# Relations - Set Theory

• Apr 21st 2006, 11:52 AM
WeeG
Relations - Set Theory
hello everyone,

I have a problem with this question, I hope someone can help me out:

prove that a relations R over the set A is transitive if and only if for all n>=2 R contains R^n.

thanks !!
• Apr 22nd 2006, 07:56 AM
Rebesques
Quote:

contains R^n.
...How is this relation defined? :confused:
• Apr 22nd 2006, 09:44 AM
WeeG
Quote:

Originally Posted by WeeG
hello everyone,

R contains R^n.

I mean that R is included in R^n

I have no data except for that, it's a hard question....
:confused:
• Apr 22nd 2006, 11:56 AM
rgep
If $\displaystyle R$ is a relation between sets $\displaystyle A$ and $\displaystyle B$: that is, $\displaystyle R \subseteq A \times B$, and similarly $\displaystyle S$ is a relation between $\displaystyle B$ and $\displaystyle C$, then the composition $\displaystyle R \circ S$ is the relation between $\displaystyle A$ and $\displaystyle C$ given by $\displaystyle \{ (a,c) \in A \times C : (a,b) \in R \mbox{ and } (b,c) \in S \mbox{ for some } b \in B \}$.

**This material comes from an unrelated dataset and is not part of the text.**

["O", 0.1113, 0.0173, 0.7872], ["O", 0.6847, 0.5545, 0.2599], ["O", 0.6201, 0.2445, 0.5871], ["O", 0.0547, 0.8442, 0.5012], ["Sc", 0.2733, 0.1775, 0.8325], ["Sc", 0.8355, 0.2549, 0.36], ["O", 0.3143, 0.9016, 0.4519], ["Sc", 0.0813, 0.9917, 0.5708], ["Sc", 0.8045, 0.7105, 0.3142], ["Sc", 0.5425, 0.5371, 0.7074], ["Sc", 0.4372, 0.6698, 0.6027], ["Sc", 0.4474, 0.4922, 0.8339], ["O", 0.6124, 0.6182, 0.5788], ["O", 0.7921, 0.5029, 0.6058], ["O", 0.3999, 0.1881, 0.7677], ["O", 0.7601, 0.157, 0.6665], ["O", 0.7793, 0.4164, 0.8442], ["Sc", 0.5728, 0.9683, 0.6647], ["Sc", 0.5864, 0.322, 0.8053], ["O", 0.47, 0.7178, 0.5159], ["O", 0.7694, 0.6422, 0.4686], ["O", 0.9129, 0.7763, 0.5923], ["O", 0.2806, 0.091, 0.5218], ["O", 0.1854, 0.9949, 0.6428], ["Sc", 0.6054, 0.6536, 0.495], ["O", 0.0032, 0.0428, 0.4554], ["Sc", 0.32, 0.7632, 0.3975], ["O", 0.0926, 0.1389, 0.8799], ["O", 0.006, 0.469, 0.3797], ["O", 0.8063, 0.5606, 0.3575], ["O", 0.3306, 0.8792, 0.5725], ["O", 0.0898, 0.1827, 0.5649], ["O", 0.8644, 0.8995, 0.3582], ["O", 0.135, 0.3717, 0.4599], ["Sc", 0.6787, 0.8858, 0.3745], ["Sc", 0.7765, 0.1338, 0.7631], ["O", 0.4792, 0.6426, 0.7675], ["O", 0.0004, 0.2242, 0.3472], ["Sc", 0.584, 0.4082, 0.5825], ["O", 0.5299, 0.3958, 0.366], ["O", 0.3019, 0.3807, 0.3221], ["O", 0.0666, 0.3442, 0.6586], ["Sc", 0.7094, 0.3168, 0.6744], ["Sc", 0.914, 0.1659, 0.6169], ["Sc", 0.9838, 0.1899, 0.4922], ["Sc", 0.1103, 0.3273, 0.7487], ["O", 0.0983, 0.6666, 0.6461], ["O", 0.2711, 0.8248, 0.7468], ["Sc", 0.8797, 0.6198, 0.5342], ["Sc", 0.0533, 0.0184, 0.7038], ["Sc", 0.2378, 0.3457, 0.6209], ["O", 0.6157, 0.9298, 0.74], ["O", 0.5446, 0.3401, 0.4954], ["O", 0.9251, 0.9912, 0.6346], ["Sc", 0.2995, 0.5473, 0.4793], ["O", 0.99, 0.6722, 0.8173], ["O", 0.8622, 0.2463, 0.4487], ["Sc", 0.3539, 0.2916, 0.4904], ["O", 0.445, 0.4976, 0.457], ["O", 0.385, 0.523, 0.6635], ["O", 0.5297, 0.6866, 0.873], ["Sc", 0.2615, 0.8569, 0.6583], ["O", 0.6112, 0.5072, 0.785], ["Sc", 0.141, 0.8521, 0.7932], ["Sc", 0.973, 0.5589, 0.3126], ["Sc", 0.1557, 0.4172, 0.3502], ["O", 0.2133, 0.2213, 0.6893], ["Sc", 0.2238, 0.0077, 0.4389], ["O", 0.2479, 0.5197, 0.5695], ["Sc", 0.3289, 0.6785, 0.7377], ["O", 0.6161, 0.7033, 0.3385], ["O", 0.3817, 0.3351, 0.5763], ["O", 0.2671, 0.356, 0.8035], ["Sc", 0.6166, 0.9233, 0.5095], ["Sc", 0.9398, 0.0197, 0.8241], ["O", 0.1645, 0.0781, 0.301], ["Sc", 0.0471, 0.0846, 0.3644], ["Sc", 0.9234, 0.6582, 0.661], ["O", 0.7193, 0.848, 0.4624], ["O", 0.197, 0.6421, 0.4599], ["O", 0.796, 0.0814, 0.5408], ["O", 0.038, 0.5954, 0.5376], ["O", 0.9925, 0.806, 0.7228], ["O", 0.4864, 0.2528, 0.2668], ["Sc", 0.907, 0.845, 0.442], ["Sc", 0.5348, 0.0678, 0.4008], ["O", 0.2562, 0.9853, 0.8611], ["O", 0.5166, 0.8759, 0.4159], ["O", 0.152, 0.5274, 0.7572], ["Sc", 0.076, 0.4978, 0.6046], ["O", 0.5699, 0.0761, 0.4953], ["O", 0.3901, 0.7718, 0.6613], ["O", 0.7311, 0.6841, 0.693], ["Sc", 0.4594, 0.5277, 0.3643], ["Sc", 0.8273, 0.6679, 0.7759], ["Sc", 0.7512, 0.2451, 0.5222], ["Sc", 0.7622, 0.8012, 0.6242], ["O", 0.3621, 0.0512, 0.3629], ["Sc", 0.371, 0.1785, 0.6864], ["Sc", 0.6631, 0.384, 0.3065], ["O", 0.5467, 0.3642, 0.6724], ["O", 0.8295, 0.3757, 0.2893], ["O", 0.4461, 0.0531, 0.6555], ["O", 0.4554, 0.329, 0.8655], ["Sc", 0.6395, 0.8252, 0.8066], ["O", 0.6881, 0.0606, 0.3509], ["O", 0.7636, 0.0179, 0.834], ["O", 0.9857, 0.7414, 0.2823], ["O", 0.9429, 0.3056, 0.7894], ["O", 0.0708, 0.8846, 0.3873], ["O", 0.324, 0.5882, 0.3856], ["O", 0.1316, 0.5215, 0.2798], ["O", 0.8493, 0.5027, 0.7212], ["O", 0.2548, 0.1933, 0.4136], ["O", 0.8101, 0.8152, 0.8124], ["Sc", 0.6797, 0.4361, 0.4299], ["O", 0.9531, 0.1055, 0.7455], ["O", 0.8161, 0.4377, 0.4858], ["Sc", 0.157, 0.9009, 0.3122], ["O", 0.622, 0.8639, 0.6046], ["O", 0.9442, 0.3318, 0.5583], ["Sc", 0.4387, 0.0781, 0.5579], ["H", 0.2272, 0.6944, 0.2944], ["H", 0.473, 0.1966, 0.2336], ["H", 0.6112, 0.5469, 0.237], ["H", 0.1344, 0.4922, 0.241], ["H", 0.0912, 0.2109, 0.9006], ["H", 0.7976, 0.462, 0.8807], ["H", 0.5528, 0.7064, 0.9131], ["H", 0.3158, 0.9747, 0.887]]}, "structure_after_r2scan": {"lattice_angstrom": [[11.424, 0.0, 0.0], [-5.712, 9.894, 0.0], [0.0, 0.0, 23.242]], "sites_fractional": [["W", 0.1287, 0.5544, 0.0724], ["Se", 0.7952, 0.2203, 1.0], ["Se", 0.795, 0.2206, 0.1447], ["W", 0.2946, 0.8866, 0.0722], ["Se", 0.9622, 0.5543, 0.0004], ["Se", 0.9617, 0.5539, 0.1444], ["W", 0.1287, 0.054, 0.0725], ["Se", 0.7957, 0.7208, 0.0003], ["Se", 0.7965, 0.7217, 0.1441], ["W", 0.2948, 0.3853, 0.0726], ["Se", 0.9607, 0.0525, 0.0008], ["Se", 0.9617, 0.0536, 0.1448], ["W", 0.4614, 0.7203, 0.0726], ["Se", 0.1281, 0.3865, 0.0009], ["Se", 0.1279, 0.3862, 0.1439], ["W", 0.4614, 0.2211, 0.0719], ["Se", 0.1281, 0.8872, 0.0004], ["Se", 0.1292, 0.8877, 0.1446], ["W", 0.6298, 0.5539, 0.0724], ["Se", 0.2944, 0.2196, 0.0001], ["Se", 0.2952, 0.2199, 0.1447], ["W", 0.7952, 0.8871, 0.0726], ["Se", 0.4613, 0.5521, 0.0013], ["Se", 0.4619, 0.5531, 0.1443], ["W", 0.6293, 0.0548, 0.0724], ["Se", 0.2953, 0.7203, 0.0003], ["Se", 0.295, 0.7206, 0.1445], ["W", 0.7957, 0.3867, 0.0721], ["Se", 0.4618, 0.0539, 0.0005], ["Se", 0.4616, 0.0541, 0.1438], ["W", 0.9624, 0.721, 0.0725], ["Se", 0.6292, 0.3874, 0.0], ["Se", 0.6293, 0.3866, 0.1435], ["W", 0.9603, 0.2192, 0.0725], ["Se", 0.6289, 0.8878, 0.0011], ["Se", 0.6284, 0.8874, 0.1445], ["Sc", 0.351, 0.2408, 0.3322], ["Sc", 0.1985, 0.7983, 0.5142], ["Sc", 0.0064, 0.4763, 0.4662], ["O", 0.671, 0.2601, 0.7532], ["O", 0.6675, 0.2893, 0.3843], ["Sc", 0.9639, 0.5115, 0.7861], ["O", 0.2296, 0.7771, 0.3198], ["O", 0.1144, 0.0423, 0.7874], ["O", 0.6814, 0.5634, 0.2581], ["O", 0.6236, 0.2662, 0.5865], ["O", 0.0607, 0.8648, 0.5002], ["Sc", 0.2765, 0.2032, 0.8332], ["Sc", 0.8388, 0.2724, 0.3596], ["O", 0.3192, 0.9207, 0.4518], ["Sc", 0.0849, 0.0118, 0.5711], ["Sc", 0.8037, 0.7241, 0.3122], ["Sc", 0.5453, 0.5583, 0.7083], ["Sc", 0.4398, 0.6914, 0.6025], ["Sc", 0.4516, 0.5176, 0.8345], ["O", 0.6189, 0.6403, 0.5771], ["O", 0.7962, 0.5241, 0.6058], ["O", 0.4046, 0.2128, 0.7691], ["O", 0.7634, 0.1795, 0.6664], ["O", 0.7854, 0.4397, 0.8441], ["Sc", 0.5768, 0.9905, 0.6648], ["Sc", 0.5904, 0.3447, 0.8076], ["O", 0.474, 0.737, 0.5151], ["O", 0.7737, 0.6616, 0.4673], ["O", 0.9174, 0.7982, 0.5914], ["O", 0.2863, 0.1127, 0.5214], ["O", 0.189, 0.0159, 0.643], ["Sc", 0.6091, 0.6733, 0.4933], ["O", 0.0073, 0.0614, 0.4545], ["Sc", 0.3225, 0.7809, 0.3969], ["O", 0.0956, 0.1708, 0.8796], ["O", 0.009, 0.4872, 0.3793], ["O", 0.808, 0.5757, 0.3556], ["O", 0.3365, 0.8997, 0.5726], ["O", 0.0927, 0.2024, 0.5651], ["O", 0.8668, 0.9141, 0.3571], ["O", 0.1396, 0.3903, 0.4591], ["Sc", 0.6819, 0.903, 0.3741], ["Sc", 0.7796, 0.1579, 0.7626], ["O", 0.484, 0.666, 0.7682], ["O", 0.0029, 0.2414, 0.3471], ["Sc", 0.5864, 0.4304, 0.5817], ["O", 0.5317, 0.4115, 0.3646], ["O", 0.3023, 0.395, 0.3215], ["O", 0.0698, 0.3656, 0.658], ["Sc", 0.7125, 0.3402, 0.674], ["Sc", 0.9171, 0.1867, 0.6166], ["Sc", 0.9874, 0.2084, 0.4915], ["Sc", 0.1141, 0.3512, 0.7479], ["O", 0.102, 0.6902, 0.6449], ["O", 0.2727, 0.8469, 0.7472], ["Sc", 0.8832, 0.6396, 0.5338], ["Sc", 0.0563, 0.041, 0.7039], ["Sc", 0.241, 0.3671, 0.62], ["O", 0.6188, 0.9522, 0.7405], ["O", 0.5505, 0.3639, 0.4947], ["O", 0.9281, 0.012, 0.6348], ["Sc", 0.3038, 0.5663, 0.4788], ["O", 0.9916, 0.696, 0.8178], ["O", 0.8661, 0.2656, 0.4485], ["Sc", 0.359, 0.312, 0.4882], ["O", 0.4487, 0.5172, 0.4548], ["O", 0.3897, 0.5453, 0.6631], ["O", 0.5287, 0.71, 0.8753], ["Sc", 0.2652, 0.8783, 0.6586], ["O", 0.6152, 0.5293, 0.7857], ["Sc", 0.1433, 0.8762, 0.7941], ["Sc", 0.9761, 0.5759, 0.3116], ["Sc", 0.1582, 0.4347, 0.3501], ["O", 0.2178, 0.2436, 0.6886], ["Sc", 0.2254, 0.0241, 0.439], ["O", 0.2504, 0.5419, 0.5693], ["Sc", 0.334, 0.7029, 0.7385], ["O", 0.6192, 0.7195, 0.3382], ["O", 0.385, 0.3622, 0.573], ["O", 0.2731, 0.3806, 0.8024], ["Sc", 0.6202, 0.9427, 0.509], ["Sc", 0.9432, 0.0445, 0.824], ["O", 0.1664, 0.0932, 0.2995], ["Sc", 0.049, 0.1003, 0.3629], ["Sc", 0.9269, 0.6814, 0.661], ["O", 0.7241, 0.8686, 0.4617], ["O", 0.2012, 0.6608, 0.4596], ["O", 0.7996, 0.1018, 0.5407], ["O", 0.0411, 0.615, 0.5369], ["O", 0.9963, 0.8297, 0.7232], ["O", 0.4883, 0.2573, 0.2666], ["Sc", 0.9106, 0.8629, 0.4408], ["Sc", 0.5373, 0.0847, 0.4005], ["O", 0.2584, 0.0107, 0.8621], ["O", 0.5194, 0.8929, 0.4154], ["O", 0.156, 0.5507, 0.7561], ["Sc", 0.0779, 0.5185, 0.6046], ["O", 0.574, 0.096, 0.4946], ["O", 0.3942, 0.7941, 0.662], ["O", 0.7342, 0.7043, 0.6921], ["Sc", 0.4606, 0.5435, 0.3625], ["Sc", 0.8299, 0.6918, 0.7759], ["Sc", 0.7549, 0.2655, 0.522], ["Sc", 0.7649, 0.8215, 0.6232], ["O", 0.3628, 0.0648, 0.3616], ["Sc", 0.3751, 0.1994, 0.6876], ["Sc", 0.6647, 0.3969, 0.3053], ["O", 0.548, 0.3854, 0.6715], ["O", 0.8327, 0.3915, 0.2885], ["O", 0.4501,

If $\displaystyle R$ is a relation between $\displaystyle A$ and itself, then it makes sense to define $\displaystyle R^2$ as $\displaystyle R \circ R$ and more generally $\displaystyle R^n = R \circ R^{n-1}$. Of course it turns out that composition is associative so that all the possible ways of defining $\displaystyle R^n$ are the same.
• Apr 22nd 2006, 11:07 PM
WeeG
thanks a lot !!!!

I am impressed !!
:)

thanks !
• Apr 23rd 2006, 07:19 PM
Rebesques
That's the rgep we know... :)

Alright Weeg, can you tackle it now?